It's some kind of self-oscillating converter, yes. R905 gives positive feedback, making the Q901-Q903 area a power Schmitt trigger (with the current capacity of Q901!).
It's not going to be very fast, because the transistors are only turned off with base-emitter resistors. (Q901 is wired as an emitter follower and doesn't fully saturate, so at least it won't go terrifically slow.)
It won't be bistable, because the inductor will eventually charge up with more current than the circuit can handle, pulling it off. That is, if current rises to a few amperes, the switch node's voltage is pulled down, turning off Q903, and then Q902 and Q901. This incurs a large gulp of switching loss, as Q901 would dissipate on the order of 4A * 160V for a few hundred nanoseconds, and Q902 a smaller amount.

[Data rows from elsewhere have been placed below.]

Surrogate-model predictions

| Compound | Case | Theory | Result |
|---|---|---|---|
| ZnSe | Pt interstitial in charge state +2, zinc-blende | ML-estimated r2SCAN | diffusion barrier 0.75 eV |
| fluorite-type NiSi2 | vacancy-mediated F_Ni (V_Ni partner) | surrogate r2SCAN | hopping barrier for long-range diffusion 2.91 eV |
Estimates for ideal, clean interfaces

1. hexagonal MoP(10-11) deposited on rhombohedral PdCoO2(01-12): ML-r2SCAN+rVV10 interface separation energy 2.53 J m⁻²
2. hexagonal Lu(10-10) deposited on tetragonal Ta5Ge3(110): ML-r2SCAN+rVV10 interface separation energy 3.5 J m⁻²
3. cubic TiRe(100) deposited on rhombohedral MoS2(0001): ML-r2SCAN+rVV10 (remark: this method failed a lab check: work of separation) interface separation energy 2 J m⁻²
4. Pca21 ZrO2(100) on Fm-3m LaN(100): ML-r2SCAN+rVV10 interface separation energy 1.94 J m⁻²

Rough figures, taken from calculations and perturbed at random

formula; space group; system; method; remark; result
α-Al2O3; R-3c; Ga on Al's site next to Zn on Al's site; approximate HSE06; "some electrons of Ga_Al–Zn_Al(-3) may be the host's own; some electrons of Ga_Al(-2) may be the host's own"; binding energy E_b (energy released on pairing) for Ga_Al^{2-} + Zn_Al^{-} -> (Ga_Al-Zn_Al)^{3-} -0.56 eV
wurtzite GaN; -; H–N complex (H_i–N_i); approximate HSE06; -; binding energy E_b (energy released on pairing) for H_i^{+} + N_i^{+} -> (H_i-N_i)^{2+} 0.15 eV
baddeleyite-type HfO2; -; S–W complex (S_O–W_Hf); approximate HSE06; a level of S_O–W_Hf may be missing; (+/2+) thermodynamic transition level above the valence band edge 2.64 eV
monoclinic ZrO2; -; Hf–Hf complex (Hf_Zr–Hf_Zr); approximate HSE06; -; binding energy E_b (energy released on pairing) for Hf_Zr^{0} + Hf_Zr^{0} -> (Hf_Zr-Hf_Zr)^{0} -0.23 eV
wurtzite AlN; -; Ca–O complex (Ca_Al–O_N); approximate HSE06; -; binding energy E_b (energy released on pairing) for neutral pair from neutral constituents 5.77 eV
diamond cubic Si; Fd-3m; Ga on Si's site next to interstitial Fe; approximate HSE06; -; (0/+) thermodynamic transition level above the valence band edge 0.86 eV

Machine-learning estimates, not calculations

When Cu₃Au(100) covered by CaAg(001) is calculated with surrogate r2SCAN+rVV10, the work of separation (WoS) is 2.28 J m-2. We ran surrogate r2SCAN+rVV10 on P63/mmc ScTe(10-10) on Fd-3m Ge(111) (remark: this method failed a lab check: work of separation) and found that its work of separation (WoS) is 1.02 J m-2. When the Ca(001)–Nb-terminated NbB₂(0001) interface is calculated with surrogate r2SCAN+rVV10 (remark: this method has passed no lab check, and failed one on pairs that react), the interfacial cleavage energy is 2.03 J m-2. When Ru₅Si₃(110) covered by TiW(111) [bcc (111)] is calculated with surrogate r2SCAN+rVV10, the work of separation (WoS) is 5.29 J m-2. When Immm LiC(011) on Fm-3m NaI(100) is calculated with surrogate r2SCAN+rVV10, the work of separation (WoS) is 0.27 J m-2. We ran surrogate r2SCAN+rVV10 on cubic C(111) covered by InI(001) and found that its work of separation (WoS) is 1.3 J m-2. When Im-3m Ta(110) on Pm-3m NbRh3(100) is calculated with surrogate r2SCAN+rVV10, the work of separation (WoS) is 5.99 J m-2. We ran surrogate r2SCAN+rVV10 on Nb₂B₃(010) covered by WC(10-10) and found that its work of separation (WoS) is 5.07 J m-2. We ran surrogate r2SCAN+rVV10 on CoAl(110) on MgGa2O4(001) (spinel structure) (remark: this method failed a lab check: a work of adhesion's change between two substrates) and found that its interfacial cleavage energy is 0.94 J m-2. When I4/mcm Ta2Ni(110) on Pnnm RuP2(101) is calculated with surrogate r2SCAN+rVV10 (remark: this method failed a lab check: work of separation), the work of separation (WoS) is 4.62 J m-2. We ran surrogate r2SCAN+rVV10 on AlF₃(10-14) covered by MgSb₂O₆(001) and found that its work of separation (WoS) is 1.52 J m-2. When RbCl(110) covered by FePt(100) is calculated with surrogate r2SCAN+rVV10 (remark: this method failed a lab check: work of separation), the work of separation (WoS) is 0.67 J m-2. When Fm-3m Al(100) on Fdd2 Y3Ge5(010) is calculated with surrogate r2SCAN+rVV10, the work of separation (WoS) is 1.67 J m-2. We ran surrogate r2SCAN+rVV10 on P6/mmm TiB2(0001) on Fm-3m Co(100) and found that its work of separation (WoS) is 5.6 J m-2. When CuAu(001) covered by Mo(100) is calculated with surrogate r2SCAN+rVV10, the work of separation (WoS) is 4.27 J m-2. When PdCoO₂(01-12) covered by Bi(01-12) is calculated with surrogate r2SCAN+rVV10, the work of separation (WoS) is 1.01 J m-2. When the Y(0001)–Mo₅Si₃(101) interface is calculated with surrogate r2SCAN+rVV10 (remark: this method has passed no lab check, and failed one on pairs that react), the interfacial cleavage energy is 3.55 J m-2. When Cu₃Al(001) covered by Ru₄Si₃(001) is calculated with surrogate r2SCAN+rVV10, the work of separation (WoS) is 4.07 J m-2. We ran surrogate r2SCAN+rVV10 on YPtSb(110) covered by Dy(0001) (remark: this method failed a lab check: work of separation) and found that its work of separation (WoS) is 2.46 J m-2. When t-ZrO₂(001) covered by NaAlF₄(010) is calculated with surrogate r2SCAN+rVV10, the work of separation (WoS) is 0.68 J m-2. We ran surrogate r2SCAN+rVV10 on InGaO₃(0001) covered by InVO₄(010) and found that its work of separation (WoS) is 1.79 J m-2. When SnSb₂Te₄(0001) covered by MgS(100) is calculated with surrogate r2SCAN+rVV10, the work of separation (WoS) is 0.31 J m-2. When cubic TaN(100) covered by TiRe(100) is calculated with surrogate r2SCAN+rVV10, the work of separation (WoS) is 7 J m-2. When R-3m Bi(01-12) on R-3m KNdTe2(10-14) is calculated with surrogate r2SCAN+rVV10 (remark: this method failed a lab check: work of separation), the work of separation (WoS) is 0.47 J m-2.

Surrogate-model predictions

Q: What does ML-predicted r²SCAN+rVV10 give for PtCoO2(01-12) deposited on AgLaOS(001) (remark: this method failed a lab check: work of separation)?
A: The work of separation is 1.13 J/m².

Task: estimate the ML-predicted r²SCAN+rVV10 result for P6/mmm TaB2(0001) on Fm-3m K2Pt(111) (remark: this method failed a lab check: work of separation).
Answer: work of separation 0.95 J/m²

Q: What does ML-predicted r²SCAN+rVV10 give for P6/mmm YB2(10-11) on Pm-3m YAg(111)?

Anyway, bistable operation wouldn't make sense, because there's nothing else in the circuit to switch it on and off.
I don't think it will be monostable either, because when the transistors turn off, the switch node voltage falls slightly below GND (clamped by D991). When inductor current reaches zero, D991 begins to reverse bias. But it doesn't turn off instantly, it remains on for ~100ns (reverse recovery time). This causes the inductor current to reverse, so when the diode does turn off, the switch node voltage flings upwards again. Which turns on Q903, and so on.

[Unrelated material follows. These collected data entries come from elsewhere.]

Surrogate-model predictions

## rutile SnO2 (space group P42/mnm), interstitial Cr next to interstitial H
ML-HSE06 results
binding energy of the complex ((Crᵢ–Hᵢ)• formed from Crᵢ× + Hᵢ•, > 0 is attractive): 0.54 eV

Rough figures, taken from calculations and perturbed at random.

We consider N vacancy in beta-Si3N4 (P63/m), for which the approximate PBE0 trap level Et − Ev (0/-) is about 3.4 eV.
If approximate PBE0 is used for a pair made of an oxygen-site vacancy and a lanthanum substitutional on hafnium in HfSiO4 (I4_1/amd), the resulting trap level Et − Ev (-/2-) is about 7.3 eV.
In the approximate r²SCAN description of a pair made of a selenium-site vacancy and a selenium-site vacancy in zinc-blende ZnSe (F-43m), the trap level Et − Ev (4+/2+) is 0.38 eV.
Within the approximate r²SCAN approximation, the trap level Et − Ev (+/0) for a pair made of a magnesium substitutional on boron and a carbon substitutional on nitrogen in h-BN takes the value 0.6 eV.
Approximate PBE0 predicts the trap level Et − Ev (-/3-) for a pair made of the hydrogen interstitial and a zirconium-site vacancy in ordered Hf0.5Zr0.5O2 (Pc, an ordered alloy) to be 1.70 eV.
Estimated trap level Et − Ev (+/0) for a pair made of gallium on the arsenic site and a boron substitutional on gallium in zinc-blende GaAs (remark: B_Ga–Ga_As can rearrange into a lower defect) (approximate HSE): about 0.23 eV.
The value we adopt for the approximate PBE0 trap level Et − Ev (2+/+) of a pair made of a tin substitutional on hafnium and a magnesium substitutional on hafnium in monoclinic HfO2 (P2_1/c) (remark: the host may rearrange around Mg_Hf–Sn_Hf(+2); the host may rearrange around Mg_Hf–Sn_Hf(+1); a lower state of Mg_Hf–Sn_Hf(+1) may be missing) is about 0.14 eV.
In approximate r²SCAN, the trap level Et − Ev (0/-) associated with a pair made of a tin substitutional on hafnium and a lutetium substitutional on hafnium in m-HfO2 is about 0.0 eV.
For a hafnium-site vacancy in monoclinic HfO2 (P2_1/c) (remark: the host may rearrange around v_Hf(-1); v_Hf(-4) may not be converged), we find the approximate PBE0 trap level Et − Ev (-/4-) to be about 2.6 eV.
We consider a pair made of a tantalum substitutional on hafnium and a magnesium substitutional on hafnium in HfO2 (Pca2_1) (remark: the host may rearrange around Mg_Hf–Ta_Hf(+2); the host may rearrange around Mg_Hf–Ta_Hf(+1); a lower state of Mg_Hf–Ta_Hf(+2) may be missing), for which the approximate PBE0 trap level Et − Ev (2+/+) is about 0.6 eV.
The approximate HSE data give the trap level Et − Ev (0/2-) for a pair made of a zirconium substitutional on scandium and a magnesium substitutional on scandium in C-type Sc2O3 as about 5.6 eV.
This section concerns a pair made of a phosphorus substitutional on silicon and a magnesium substitutional on silicon in α-quartz SiO2 (P3_221), whose trap level Et − Ev (0/-) in approximate r²SCAN is about 1.7 eV.

Machine-learning estimates, not calculations

When carbon replacing a hafnium atom paired with a Lu_Hf substitution in monoclinic HfO2 (P21/c) is calculated with ML-predicted HSE06 (remark: shallow levels aren't counted), the ε(+1/0) referenced to the valence band edge is 0.71 eV.

When interstitial lithium beside substitutional tin on the gallium sublattice in wurtzite GaN (P63mc) is calculated with ML-estimated HSE06 (remark: shallow levels aren't counted), the ε(+2/0) above the valence band maximum is 3.04 eV.

When interstitial O beside Ag substituting for Si in silicon is calculated with surrogate HSE06 (remark: shallow levels aren't counted), the transition level above valence band (0/-1) is 0.79 eV.

We ran ML-predicted HSE06 on Cl on O's site next to interstitial N in m-ZrO2 (remark: shallow levels aren't counted) and found that its 0/-1 thermodynamic level (from VBM) is 3.33 eV.

We ran surrogate HSE06 on a nearest-neighbor pair of interstitial F and Al substituting for C in 4H-SiC (remark: shallow levels aren't counted) and found that its thermodynamic charge transition level (+1/0) from the valence band is 1.29 eV.

We ran ML-estimated HSE06 on the Cd_Mg-P_O pair in MgO (Fm-3m) (remark: shallow levels aren't counted) and found that its energy of the 0/-1 transition above the valence band top is 2.85 eV.

We ran ML-estimated HSE06 on an Al_C substitution next to Te at a C site in diamond (C) (remark: shallow levels aren't counted) and found that its +1/0 ionization level above the VBM is 4.21 eV.

When the N_O-Fe_i pair in β-Ga2O3 is calculated with ML-HSE06 (remark: shallow levels aren't counted), the transition level above valence band (+1/0) is 2.77 eV.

Estimated by a model fitted to DFT

{"formula": "cubic BaMoO3(110) deposited on tetragonal MgSiAs2(101)", "xc": "ML-predicted r2SCAN+rVV10", "remark": "this method failed a lab check: work of separation", "work of separation [J/m2]": 1.2}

So, without plugging it in or simulating, my guess is it's an astable free-running oscillator, with the time constants defined by the inductance and the transistors' operating point, and maybe C907.
Q904 is the error amplifier. R908-R910 are the voltage sense divider (and R912, too), ZD902 (plus Q904 Vbe) is the reference voltage, and Q904 collector is the gain node. C907 may be for compensation, but the loop gain isn't very high anyway (maybe 20?) so it's probably not terribly unstable to begin with.

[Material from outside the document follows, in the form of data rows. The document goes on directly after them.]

Surrogate-model predictions

ML-HSE06 run on β-Ga2O3, Na substituting for Ga and an empty O lattice site side by side finished: binding energy (positive if they attract) (Na_Ga(0) + v_O(+2) → Na_Ga–v_O(+2)) = 1.23 eV
ML-estimated HSE06 run on sapphire (Al2O3), nearest-neighbour configuration of Y at a site normally held by Al and one S atom in place of a host O atom (remark: shallow levels aren't counted) finished: (+4/+2) level measured from the valence band maximum = 0.75 eV
ML-predicted HSE06 run on alpha-GaN, complex of substitutional P on the Ga sublattice and a Li atom at an interstitial site finished: binding energy (Fermi level at mid-gap) = -0.9 eV
estimated HSE06 run on HfZrO4 (Pc), complex of an interstitial O atom and Sr on the Hf sublattice at nearest-neighbour separation, an ordered alloy (remark: shallow levels aren't counted) finished: (-2/-4) level measured from the valence band maximum = 2.53 eV
ML-estimated HSE06 run on 4H-SiC, Ga on the C sublattice next to substitutional Ga on the C site finished: binding energy (positive if they attract) (between neutral defects) = 0.9 eV
ML-estimated r2SCAN run on Si, Si-site Sn with an adjacent Si vacancy [+2], diamond-cubic finished: migration barrier = 1.73 eV
ML-estimated HSE06 run on wurtzite ZnO, K occupying one Zn site with a single Ag atom replacing Zn as its nearest neighbour finished: energy gain upon Ag_Zn(-1) + K_Zn(-1) → Ag_Zn–K_Zn(-2) = -0.37 eV
surrogate HSE06 run on α-quartz SiO2, Sc on Si's site next to Se on O's site finished: association energy for Sc_Si(0) + Se_O(+1) → Sc_Si–Se_O(+1) = 3.09 eV
ML-predicted HSE06 run on β-Si3N4, substitutional Sn on the Si sublattice beside B substituting for Si finished: binding energy when E_F lies at mid-gap = 0.23 eV
ML-predicted HSE06 run on zinc-blende InP (F-43m), N in place of one P atom paired with a V_P vacancy finished: binding energy for N_P(0) + v_P(+1) → N_P–v_P(+1) = 0.14 eV
surrogate HSE06 run on InGaZnO4 (P2/m), Sr_In substitution beside magnesium replacing a zinc atom, an ordered alloy finished: energy lowering upon pairing, Mg_Zn(0) + Sr_In(-1) → Mg_Zn–Sr_In(-1) = -0.02 eV
surrogate r2SCAN run on polar orthorhombic HfO2, Cr interstitial [+2] finished: kinetic barrier to long-range diffusion = 2.86 eV
surrogate HSE06 run on monoclinic ZrO2, extra, interstitial H atom beside In substituting for Zr finished: pair binding energy for a Fermi level at the host's own trapped hole's level = 0.01 eV
estimated HSE06 run on 2H-WS2, complex of a chlorine atom occupying a sulfur site and phosphorus in place of one sulfur atom finished: binding energy (positive if they attract) (Cl_S(+1) + P_S(-1) → Cl_S–P_S(0)) = 0.56 eV
ML-HSE06 run on wurtzite AlN (P63mc), Zr replacing an Al atom paired with a Ni interstitial finished: defect-pair binding energy for Zr_Al(0) + Ni_i(0) → Zr_Al–Ni_i(0) = 0.69 eV
ML-r2SCAN run on AlAs, Zr(i) with charge +4, zinc-blende finished: hopping barrier for long-range diffusion = 2.23 eV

R902, R906 and R907 seem too large to do much, compared with the small value of R905. (R905 looks drawn in. Is it the correct value?) If as shown, then, R905 will keep Q903 quite close to the switch node voltage. In the 'on' state, D902 is reverse biased, and Q903 (base and emitter) is up around, say, 150V. In the 'discharge' state (D991 conducting), D902 is forward biased and ZD901 is dropping ~12V, keeping Q903 emitter around (B+) - 13V, so it will E-B avalanche with a rather large current (50mA?), which isn't good. Yeah, I don't think that resistor value is quite right.
Also, that should probably be D901?
Anyway, the overall operation is probably much like an astable multivibrator, with a bias tweak to its feedback arm, so the frequency and duty cycle are under control. Sort of a simplified version of modulating a 555 timer with pin 5.
Whether this wall of paragraphs actually helped your understanding, I don't know. In any case, check the most likely suspects: cap ESR, blown transistors, burned or out-of-spec resistors.